3 STEPS TO RESTAGING A BRAND
Terri Goldstein, a Manhattan-based brand consultant who’s worked on Ovaltine, Breck, PAM cooking spray and other classic brands, says marketers can uncover hidden riches and create a significant increase in sales by restaging their brands. The process might also support brand extensions that invite new revenue streams.
With brand discovery, diligence and design, Goldstein says, your brand of the past can be a brand of the future. Here’s her three-step approach:
Step 1: Equity study/emotional probing
Conduct a verbal/visual, historical/equity review to learn what identifiers—color, shape, symbols and language—resonate and hold equity with consumers. If time and budget allow, you might formulate a quick round of qualitative consumer research; does the brand have baggage to overcome?
Color is first in how consumers remember a brand, so you might also conduct a color focus group. Offer participants crayons and ask them to draw your product; their choice of color will reveal insights into their awareness of your brand.

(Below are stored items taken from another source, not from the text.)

DFT results

compound, space group, case, method, volume [Å3/atom], expt.
Co2NiAg, Pmm2, -, MACE-MPA-0 (machine-learned potential), 12.8, -
In4B4As3Sb5, Pmm2, -0.75% uniaxial strain along [100], GGA-PBEsol, 23.3, -
Hf2Ni, I4/mcm, -, r²SCAN, 17.6, volume 17.95 Å³/atom (diffraction)
Na2Zn2O3, P2_1/c, -, r²SCAN, 12.7, volume 12.91 Å³/atom (diffraction)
DFT results

OFR2 gives Heusler MnCo2Si (space group Fm-3m) a net spin moment of 1.2 μB/atom. When it is measured, the saturation moment per atom is 1.275 μB (L2_1 full Heusler).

YSc2ZrSb2 (I4mm), (100) surface, 8.3 Å film by LDA → work function 3.67 eV
NiCu5(11-20) slab (P-3m1), 7.5 Å film by WC → work function 4.37 eV
Pd2Ag5(001) slab (C2/c), 3.7 Å film by r2SCAN → work function 4.18 eV
Ag2Cu7(11-20) slab (R-3), 9.1 Å film by HSE06 (remark: doubtful: the k-mesh, or the interpolation on it, may be too coarse) → work function 4.33 eV
YHfSb(100) slab (P4/nmm), 8.5 Å film by LDA → work function 3.43 eV
ZrNb2Mo2, (001) film, about 9 Å thick (on the ordered crystal's own axes), with Cr for the outermost Mo by HSEsol (remark: doubtful) → work function 4.11 eV
AuGa (P63/mmc), (11-20) surface, 9.6 Å film by PBEsol → work function 4.49 eV
Sr3Co2O4Cl2(101) slab (I4/mmm), 11.4 Å film by r2SCAN+rVV10 → work function 3.92 eV
Nb5Sn(100) slab (Cmmm), 6.9 Å film by PBEsol → work function 4.70 eV
Zr3Al2(100) slab (P42/mnm), 7.6 Å film by LDA → work function 3.88 eV
TiTa2Mo3 (P4/mmm), (110) surface, 9.0 Å film by r2SCAN → work function 4.63 eV
SrNiSi2(10-10) slab (R-3m), 4.5 Å film by HSE06 → work function 3.39 eV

formula	symmetry	system	method	remark	result	measured
ordered Sn₀.₂₅Si₀.₂₅Ge₀.₅O₂	Immm, no. 71	-	PBEsol	-	electron effective mass 0.26 m_e	-
TaW	Cmmm	(100) surface, 6.4 Å film	PBEsol	-	surface energy 3.9 J/m2	-
SnF₄	I4/mmm, no. 139	2D sheet, 4L	PBE+D3(BJ)	-	electron affinity 7.4 eV	-
ordered WSe₁.₇₅Te₀.₂₅	P3m1, no. 156	-	r2SCAN	-	theoretical widest gap near the Fermi level 0.781 eV; theoretical gap between filled and empty levels 0.781 eV	-
Li₂TeO₃	C2/c, no. 15	2D sheet, 1-layer	PBE+D3(BJ)	-	electron affinity 1.5 eV	-
HfGeO4	Cmmm	(100) surface, 13.2 Å film	r2SCAN	-	electron affinity 6.4 eV	-
ordered SnSSe₀.₅Te₀.₅	Cm, no. 8	2D sheet, 1-layer	r2SCAN+D3(BJ)	doubtful: it includes the strain energy of another functional's geometry	formation energy -0.3 eV/atom	-
Mg2SSe	R3m	(11-20) surface, 8.3 Å film	LDA	-	ionization potential 6.5 eV	-
Ba₃Al₂Si₂(010) surface	Immm, no. 71	7.7 Å thick film	r2SCAN	-	work function 3.2 eV	-
CaHfO2F2	R3m	(11-20) surface, 5.5 Å film	HSE06@PBE	-	theoretical smallest direct gap 6.192 eV	-
Zn2SSe	P-4m2	Cd substituting for Zn (next to 4 S), 1 in 16	PBE0@PBE	-	theoretical widest gap near the Fermi level 3.387 eV; theoretical gap between filled and empty levels 3.387 eV	-
HfCr₂	P6₃/mmc, no. 194	neutral Hf vacancy, supercell size: 36 atoms, chemical potential limit: Hf-rich	PBEsol	-	formation energy 5.5 eV	-
CoCuSn₂(11-20) surface	P-3m1, no. 164	7.9 Å thick film	LDA	-	work function 4.7 eV	-
rhombohedral GeTe(11-20) surface	-	10.4 Å thick film	PBE0@PBE	-	theoretical band gap 1.4 eV	bulk GeTe (R3m): optical gap = 0.5 eV
ordered LiTa₀.₅Nb₀.₅O₃	R3, no. 146	neutral Nb on the Ta site, 40-atom cell, μi = μi(pure element)	PBE	doubtful: it includes the strain energy of another functional's geometry	formation energy 0.7 eV	-
MnP-type NiSi(001) surface	Pnma, no. 62	8.4 Å thick film	PBE	-	surface energy 1.9 J/m2	-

Computed values

* As₂BCsK₂ (space group C2/c, #15): r²SCAN+rVV10 mean atomic volume 33 Å³/atom
* NiSe₈Ta₈ (space group Pnma, #62): r2SCAN mean atomic volume 20 Å³/atom
* BeEu₃O₅ (space group Pnma, #62): r2SCAN mean atomic volume 12 Å³/atom; vs experiment: BeEu3O5 (P21/c): volume 12.28 Å³/atom (diffraction)
* BiBr₆Cs₂In (space group P2₁/c, #14): r²SCAN+rVV10 mean atomic volume 39 Å³/atom
* Au₂Sn₂Zn (space group P2₁/m, #11): r2SCAN mean atomic volume 21 Å³/atom
* O₆Rb₂Se₂Sr (space group R3̄m, #166): r2SCAN mean atomic volume 19 Å³/atom
* Pt2Sn (space group I4/mmm): r2SCAN mean atomic volume 19 Å³/atom
* TaTi₃ (space group Pmm2, #25): r2SCAN mean atomic volume 18 Å³/atom
* CaAg3Zn8 (space group P3m1): r2SCAN mean atomic volume 16 Å³/atom
* BaCrTe₃ (space group Pbcm, #57): r²SCAN+rVV10 mean atomic volume 31 Å³/atom
* Cu₃Hf₂In₂Ni (space group P3m1, #156): r2SCAN mean atomic volume 16 Å³/atom
* AlGaRh₂ (space group P4/mmm, #123): r2SCAN mean atomic volume 13 Å³/atom
* C₇H₉NO₆S (space group P1̄, #2): r²SCAN+rVV10 mean atomic volume 9 Å³/atom; vs experiment: volume 9.66 Å³/atom (293 K, diffraction)
* AgLiSe₃Th (space group Cmcm, #63): r²SCAN+rVV10 mean atomic volume 25 Å³/atom
* CoLa₈PtRh₂ (space group P2/m, #10): r2SCAN mean atomic volume 32 Å³/atom
* VRhPt4 (space group Cmc21): r2SCAN mean atomic volume 15 Å³/atom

DFT results

gaseous Ti(C9H18N2O)2 (C9H18N2O has SMILES CC1(C)C[N-]CCOCC[N-]C1), from the crystal with space group P21/c, 4 formula units per primitive cell, hypothetical packing copied from the Zr analogue by rev-vdW-DF2 → molecular dipole moment 2.24 D, average Ti–N bond length 1.959 Å, average Ti–O bond length 2.514 Å
the gas-phase dissociative electron attachment e⁻ + HCO → CH⁻ + O by CCSD(T)//ωB97X-D3(BJ) (remark: not checked against measurements) → thermodynamic threshold (T = 0 K) 6.97 eV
When C1 Ge4 Si1 Sn4 in P1 is calculated with HSE06, the theoretical E_gap is 0.4 eV.

When ordered LuSe0.8S0.2 in I4/mmm is calculated with AM05, the theoretical E_gap is 0.0 eV.

We ran mBEEF on Al3Sb2As in Cmcm (+1.2% uniaxial strain along [001]) and found that its theoretical E_gap is 0.0 eV.

We ran r²SCAN+D3(BJ)-ATM on C10H5ClO3 in P-1 (at 2 GPa) and found that its theoretical E_gap is 2.5 eV.

We ran PBEsol on O7 Si2 Y2 in Fd-3m (-1% [110] uniaxial strain) and found that its theoretical E_gap is 4.9 eV.

When As1 Cd1 Co2 P1 in I4mm is calculated with HSE06, the theoretical E_gap is 0.0 eV.

We ran HSE06 on CaCd2SSe2 in Imm2 and found that its theoretical E_gap is 2.2 eV.

We ran HSE06 on Pt10 Ta1 Ti1 in Pmmm and found that its theoretical E_gap is 0.0 eV.

When As2 Ga2 In1 P1 in P3m1 (ε_biax = +3% in the (0001) plane) is calculated with HSE06, the theoretical E_gap is 0.8 eV.

We ran HSE06 on Mo2 O8 Zr1 in P-3m1 and found that its theoretical E_gap is 4.5 eV.

We ran HISS+SOC on C5H5ClIN in P21/m and found that its theoretical E_gap is 3.2 eV.

When GeIBr2 in C2/m is calculated with GW (G₀W₀@r²SCAN), the theoretical E_gap is 4.7 eV.

We ran SCAN on Cs1 F6 Ir1 in R-3m and found that its theoretical E_gap is 0.0 eV.

We ran HSE06 on Au1 Na3 Te2 in I4132 (+3.6% axial strain along [111] at fixed cross-section) and found that its theoretical E_gap is 2.9 eV.

We ran GW (G₀W₀@r²SCAN) on PbGe4O9 in C2 (+3.6% uniaxial strain along [100]) (remark: doubtful: the k-points may have missed a band edge, or a crossing of bands) and found that its theoretical E_gap is 5.5 eV.

When Cd1 Cu2 O4 in I41/a (ε_biax = +3% in the (001) plane) is calculated with r²SCAN+D4, the theoretical E_gap is 0.5 eV.

When FeCo3Zn4 in P4/mmm is calculated with PBEsol+DMFT, the theoretical E_gap is 0.0 eV.

We ran HSE06 on Co7 W1 in Fm-3m (ε_biax = +2% in the (001) plane) and found that its theoretical E_gap is 0.0 eV.

When Cs1 I3 Pb1 in Cmcm (ε_biax = +1.6% in the (001) plane) is calculated with HSE06, the theoretical E_gap is 3.1 eV.

We ran AM05 on Cl2 Hg1 O2 Pb1 Sr1 in Cm and found that its theoretical E_gap is 2.8 eV.

We ran mBJ on AgCd2InSe4 in Cm and found that its theoretical E_gap is 0.8 eV.

We ran PBEsol+SOC on B2 Ru1 W2 in P4/mbm and found that its theoretical E_gap is 0.0 eV.

When Ge1 O4 Zr1 in I41/a is calculated with HSE06, the theoretical E_gap is 5.8 eV.

When ordered Hf0.125Zr0.875 in Immm (ε_biax = +2.4% in the (100) plane) is calculated with PBEsol, the theoretical E_gap is 0.0 eV.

Step 2: Brand relevance to modern times
Conduct a thorough retail audit to determine the brand’s current competitive set (it’s likely very different from the brand’s first-run). Identify who “owns” what visual and verbal components in the consumer’s mind. Determine whether words like “original” or “classic” bring comfort or whether they evoke a feeling that the product is old or outdated. Beyond brand imagery, identify whether a modification to the product formula or package structure is needed.
Step 3: Leveraging assets
Once vital discovery is completed, you have the new product know-how to leverage your assets in ways that match your brand’s personality, essence and reason-for-being. Brands cannot be all things to all people, so it’s important that your primary verbal and visual assets will resonate with core consumers from the past and, at the same time, offer relevance to consumers of today. If a retro brand is restaged right, you can achieve what Goldstein calls a “generational pass,” a word of mouth endorsement by an original user of the brand. The endorsement is priceless, she says, because it often comes from a family member that “knows best”.